Issue: Certificate Validation Fails

Possible Causes:

  • Certificate not in PEM format
  • Certificate expired
  • Webhook URL not accessible
  • Server not configured for mTLS

Solutions:

  • Convert certificate to PEM format
  • Renew expired certificate
  • Ensure URL is publicly accessible
  • Configure your server for mTLS:
# Nginx example
ssl_client_certificate /path/to/ca.crt;
ssl_verify_client on;

Issue: Webhooks Not Being Delivered

Possible Causes:

  • Webhook is paused/inactive
  • Endpoint returning errors
  • Firewall blocking requests

Solutions:

  • Check webhook status (should be Active)
  • Check delivery logs for errors
  • Whitelist Nafsi IP addresses
  • Test webhook endpoint manually

Issue: Duplicate Webhook Deliveries

Possible Causes:

  • Endpoint slow to respond
  • Network retries
  • Multiple subscriptions to same event

Solutions:

  • Implement idempotency (check event_id)
  • Respond faster (< 1 second)

PROMPT
Please say whether each of these statements agrees with the webhook troubleshooting text above, answering yes or no and quoting the words that decide it.
1. An expired certificate is a possible cause of failed certificate validation.
2. When webhooks are not being delivered, their status should be Paused.
3. Network retries are a possible cause of duplicate webhook deliveries.

RECORD SET
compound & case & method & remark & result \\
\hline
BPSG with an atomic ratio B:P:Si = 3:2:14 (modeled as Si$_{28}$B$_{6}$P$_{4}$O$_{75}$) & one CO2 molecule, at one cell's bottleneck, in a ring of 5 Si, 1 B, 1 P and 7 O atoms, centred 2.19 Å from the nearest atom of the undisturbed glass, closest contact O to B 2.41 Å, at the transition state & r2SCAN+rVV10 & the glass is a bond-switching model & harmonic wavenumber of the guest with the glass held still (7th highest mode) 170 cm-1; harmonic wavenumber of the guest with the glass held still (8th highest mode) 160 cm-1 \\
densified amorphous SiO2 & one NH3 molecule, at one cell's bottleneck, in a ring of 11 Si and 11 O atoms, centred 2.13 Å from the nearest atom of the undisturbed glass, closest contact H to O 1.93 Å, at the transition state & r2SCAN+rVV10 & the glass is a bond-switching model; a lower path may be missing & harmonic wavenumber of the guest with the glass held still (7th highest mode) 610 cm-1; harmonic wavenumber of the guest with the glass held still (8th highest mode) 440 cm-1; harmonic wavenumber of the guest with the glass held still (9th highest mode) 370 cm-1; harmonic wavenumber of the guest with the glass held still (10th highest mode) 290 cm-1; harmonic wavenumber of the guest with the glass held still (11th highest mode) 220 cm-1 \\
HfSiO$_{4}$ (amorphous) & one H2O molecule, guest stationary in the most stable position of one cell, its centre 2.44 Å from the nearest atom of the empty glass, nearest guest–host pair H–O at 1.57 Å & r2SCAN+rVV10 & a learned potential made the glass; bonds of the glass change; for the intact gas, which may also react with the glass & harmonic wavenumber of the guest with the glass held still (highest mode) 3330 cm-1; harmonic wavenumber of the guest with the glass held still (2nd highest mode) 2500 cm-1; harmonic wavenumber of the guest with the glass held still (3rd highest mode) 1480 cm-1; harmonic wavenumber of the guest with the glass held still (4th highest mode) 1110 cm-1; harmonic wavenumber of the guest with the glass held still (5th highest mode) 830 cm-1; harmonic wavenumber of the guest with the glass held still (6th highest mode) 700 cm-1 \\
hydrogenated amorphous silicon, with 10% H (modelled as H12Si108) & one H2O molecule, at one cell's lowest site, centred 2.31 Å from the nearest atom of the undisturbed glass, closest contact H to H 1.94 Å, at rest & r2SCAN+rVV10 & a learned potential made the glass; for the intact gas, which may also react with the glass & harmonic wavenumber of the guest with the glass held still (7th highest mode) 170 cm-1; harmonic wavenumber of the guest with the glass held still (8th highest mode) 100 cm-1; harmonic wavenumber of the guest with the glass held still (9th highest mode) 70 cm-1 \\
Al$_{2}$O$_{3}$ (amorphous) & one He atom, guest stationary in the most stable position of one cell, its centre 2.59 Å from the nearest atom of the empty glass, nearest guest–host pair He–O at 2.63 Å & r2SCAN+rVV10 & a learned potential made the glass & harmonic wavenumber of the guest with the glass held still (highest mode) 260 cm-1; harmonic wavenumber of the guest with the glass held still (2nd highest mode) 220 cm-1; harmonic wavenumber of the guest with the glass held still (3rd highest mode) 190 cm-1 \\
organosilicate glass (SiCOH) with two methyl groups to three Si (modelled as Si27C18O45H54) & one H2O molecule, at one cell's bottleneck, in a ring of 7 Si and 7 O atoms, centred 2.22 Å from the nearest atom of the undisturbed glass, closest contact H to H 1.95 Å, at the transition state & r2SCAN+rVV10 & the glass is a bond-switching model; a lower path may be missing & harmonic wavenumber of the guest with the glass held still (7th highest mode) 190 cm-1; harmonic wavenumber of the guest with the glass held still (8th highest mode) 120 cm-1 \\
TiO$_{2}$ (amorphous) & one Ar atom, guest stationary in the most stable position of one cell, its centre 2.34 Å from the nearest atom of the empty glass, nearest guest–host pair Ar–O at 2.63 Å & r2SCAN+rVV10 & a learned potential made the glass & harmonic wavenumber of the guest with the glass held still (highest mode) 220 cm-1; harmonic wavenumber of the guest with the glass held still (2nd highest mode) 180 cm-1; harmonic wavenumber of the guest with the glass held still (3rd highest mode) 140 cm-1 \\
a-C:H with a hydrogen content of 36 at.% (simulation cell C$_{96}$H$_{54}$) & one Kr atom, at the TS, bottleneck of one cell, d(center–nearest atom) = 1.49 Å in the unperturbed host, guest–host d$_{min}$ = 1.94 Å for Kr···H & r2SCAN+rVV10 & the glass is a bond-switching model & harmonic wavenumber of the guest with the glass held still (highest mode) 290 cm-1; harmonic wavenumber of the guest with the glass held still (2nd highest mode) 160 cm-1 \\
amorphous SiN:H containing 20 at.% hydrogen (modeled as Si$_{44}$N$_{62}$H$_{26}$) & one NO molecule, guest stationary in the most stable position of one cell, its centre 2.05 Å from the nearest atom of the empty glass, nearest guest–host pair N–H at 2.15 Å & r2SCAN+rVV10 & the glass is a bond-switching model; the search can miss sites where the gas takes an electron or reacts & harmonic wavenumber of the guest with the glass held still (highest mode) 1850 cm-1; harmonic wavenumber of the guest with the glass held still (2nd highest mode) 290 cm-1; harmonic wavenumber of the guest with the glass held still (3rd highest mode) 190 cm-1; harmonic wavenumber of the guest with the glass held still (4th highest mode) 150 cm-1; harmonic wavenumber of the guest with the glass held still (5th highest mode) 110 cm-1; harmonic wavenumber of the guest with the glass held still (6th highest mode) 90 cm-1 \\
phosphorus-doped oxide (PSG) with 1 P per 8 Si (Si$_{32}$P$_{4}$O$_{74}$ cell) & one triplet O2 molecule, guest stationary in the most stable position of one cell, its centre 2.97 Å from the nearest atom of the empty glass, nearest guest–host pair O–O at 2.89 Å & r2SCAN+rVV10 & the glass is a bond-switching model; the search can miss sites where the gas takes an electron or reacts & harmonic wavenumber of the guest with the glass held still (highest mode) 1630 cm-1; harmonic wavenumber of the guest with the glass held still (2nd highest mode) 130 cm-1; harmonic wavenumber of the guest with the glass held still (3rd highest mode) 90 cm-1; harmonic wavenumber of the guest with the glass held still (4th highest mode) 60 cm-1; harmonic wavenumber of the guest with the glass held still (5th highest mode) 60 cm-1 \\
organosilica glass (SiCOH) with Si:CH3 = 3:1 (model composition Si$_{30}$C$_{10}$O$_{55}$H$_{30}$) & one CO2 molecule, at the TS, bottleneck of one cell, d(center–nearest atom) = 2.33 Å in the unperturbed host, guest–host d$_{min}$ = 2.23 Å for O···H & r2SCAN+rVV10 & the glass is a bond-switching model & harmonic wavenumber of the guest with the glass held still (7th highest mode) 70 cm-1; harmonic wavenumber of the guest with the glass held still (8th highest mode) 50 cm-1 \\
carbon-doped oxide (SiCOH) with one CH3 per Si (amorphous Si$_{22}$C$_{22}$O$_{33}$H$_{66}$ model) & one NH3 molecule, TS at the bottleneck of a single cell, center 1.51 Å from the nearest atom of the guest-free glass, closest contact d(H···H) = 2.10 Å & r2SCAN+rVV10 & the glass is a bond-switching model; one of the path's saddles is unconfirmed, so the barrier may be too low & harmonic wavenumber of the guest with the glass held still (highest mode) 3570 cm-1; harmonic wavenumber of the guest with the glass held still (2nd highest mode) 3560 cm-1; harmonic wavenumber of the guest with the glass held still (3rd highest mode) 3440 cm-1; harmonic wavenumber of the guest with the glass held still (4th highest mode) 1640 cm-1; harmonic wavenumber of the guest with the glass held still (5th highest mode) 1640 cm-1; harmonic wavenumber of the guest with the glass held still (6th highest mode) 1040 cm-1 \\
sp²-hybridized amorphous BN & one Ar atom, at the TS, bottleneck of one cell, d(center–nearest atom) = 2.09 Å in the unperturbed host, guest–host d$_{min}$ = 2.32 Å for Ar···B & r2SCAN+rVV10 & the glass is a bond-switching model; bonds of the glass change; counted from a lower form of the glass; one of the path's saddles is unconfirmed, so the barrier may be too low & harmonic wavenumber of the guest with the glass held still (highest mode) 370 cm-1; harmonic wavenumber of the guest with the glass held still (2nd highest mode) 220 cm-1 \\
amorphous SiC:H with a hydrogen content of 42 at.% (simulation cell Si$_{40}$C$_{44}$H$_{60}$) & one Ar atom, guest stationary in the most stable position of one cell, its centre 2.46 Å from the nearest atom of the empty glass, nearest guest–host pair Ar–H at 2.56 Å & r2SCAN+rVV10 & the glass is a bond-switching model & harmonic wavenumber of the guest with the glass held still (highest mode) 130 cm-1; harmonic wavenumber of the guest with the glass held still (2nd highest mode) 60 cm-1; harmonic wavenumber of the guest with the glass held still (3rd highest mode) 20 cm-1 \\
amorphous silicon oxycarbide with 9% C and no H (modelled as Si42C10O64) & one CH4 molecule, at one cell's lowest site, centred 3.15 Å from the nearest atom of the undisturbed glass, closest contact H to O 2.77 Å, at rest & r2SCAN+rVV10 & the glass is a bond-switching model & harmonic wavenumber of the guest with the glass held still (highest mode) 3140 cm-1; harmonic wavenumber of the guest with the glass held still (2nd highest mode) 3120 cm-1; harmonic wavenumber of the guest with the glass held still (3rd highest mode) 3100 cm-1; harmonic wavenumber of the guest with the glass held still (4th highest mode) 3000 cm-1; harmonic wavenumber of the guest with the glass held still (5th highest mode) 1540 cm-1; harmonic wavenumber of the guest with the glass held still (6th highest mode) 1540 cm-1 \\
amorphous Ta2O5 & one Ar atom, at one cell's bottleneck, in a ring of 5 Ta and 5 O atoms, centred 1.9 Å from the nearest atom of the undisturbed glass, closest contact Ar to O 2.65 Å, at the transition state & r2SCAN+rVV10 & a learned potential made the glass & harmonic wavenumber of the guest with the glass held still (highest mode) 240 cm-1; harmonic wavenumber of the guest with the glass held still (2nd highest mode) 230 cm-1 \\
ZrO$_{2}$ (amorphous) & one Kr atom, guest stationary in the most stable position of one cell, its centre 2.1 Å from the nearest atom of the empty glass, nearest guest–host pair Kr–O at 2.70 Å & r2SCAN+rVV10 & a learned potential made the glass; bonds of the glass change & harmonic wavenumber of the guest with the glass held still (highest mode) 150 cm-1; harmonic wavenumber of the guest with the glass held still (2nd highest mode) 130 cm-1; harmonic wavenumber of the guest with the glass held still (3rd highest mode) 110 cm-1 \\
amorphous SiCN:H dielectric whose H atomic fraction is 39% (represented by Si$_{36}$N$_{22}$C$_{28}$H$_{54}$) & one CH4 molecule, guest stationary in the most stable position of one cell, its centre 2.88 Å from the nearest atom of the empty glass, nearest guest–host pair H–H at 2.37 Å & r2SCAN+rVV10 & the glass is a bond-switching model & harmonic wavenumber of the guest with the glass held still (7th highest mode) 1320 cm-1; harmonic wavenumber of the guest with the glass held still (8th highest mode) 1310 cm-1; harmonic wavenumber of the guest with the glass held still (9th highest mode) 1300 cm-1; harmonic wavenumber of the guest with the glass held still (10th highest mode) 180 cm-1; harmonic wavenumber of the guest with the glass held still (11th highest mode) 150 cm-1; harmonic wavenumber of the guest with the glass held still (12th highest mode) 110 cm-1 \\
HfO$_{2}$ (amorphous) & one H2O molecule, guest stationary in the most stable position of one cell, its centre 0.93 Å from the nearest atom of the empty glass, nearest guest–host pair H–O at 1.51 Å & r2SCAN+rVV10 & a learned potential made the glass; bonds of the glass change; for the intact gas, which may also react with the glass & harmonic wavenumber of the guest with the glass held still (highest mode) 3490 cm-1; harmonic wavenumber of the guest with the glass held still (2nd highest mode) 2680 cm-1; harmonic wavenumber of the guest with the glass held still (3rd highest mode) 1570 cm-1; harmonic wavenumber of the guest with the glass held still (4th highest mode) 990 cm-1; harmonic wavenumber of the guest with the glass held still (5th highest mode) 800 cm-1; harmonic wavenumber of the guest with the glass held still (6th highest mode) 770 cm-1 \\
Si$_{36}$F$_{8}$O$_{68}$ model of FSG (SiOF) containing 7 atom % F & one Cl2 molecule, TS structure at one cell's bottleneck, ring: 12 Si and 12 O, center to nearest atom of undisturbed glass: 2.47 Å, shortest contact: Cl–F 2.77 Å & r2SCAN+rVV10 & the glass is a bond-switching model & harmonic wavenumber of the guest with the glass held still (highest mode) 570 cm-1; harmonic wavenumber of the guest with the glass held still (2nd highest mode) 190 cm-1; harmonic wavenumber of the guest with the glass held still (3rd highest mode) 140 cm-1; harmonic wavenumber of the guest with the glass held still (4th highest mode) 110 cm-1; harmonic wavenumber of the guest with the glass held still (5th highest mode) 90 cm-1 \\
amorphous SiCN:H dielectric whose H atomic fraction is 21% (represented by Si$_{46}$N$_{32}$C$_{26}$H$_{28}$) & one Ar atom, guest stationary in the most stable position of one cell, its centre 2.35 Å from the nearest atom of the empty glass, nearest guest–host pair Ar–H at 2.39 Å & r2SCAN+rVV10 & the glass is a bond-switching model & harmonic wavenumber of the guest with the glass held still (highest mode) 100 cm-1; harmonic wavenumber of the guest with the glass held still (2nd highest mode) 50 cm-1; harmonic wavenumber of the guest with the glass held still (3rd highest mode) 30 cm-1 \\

ANSWER SECTION
1. Yes: "Certificate expired"
2. No: "Check webhook status (should be Active)"
3. Yes: "Network retries"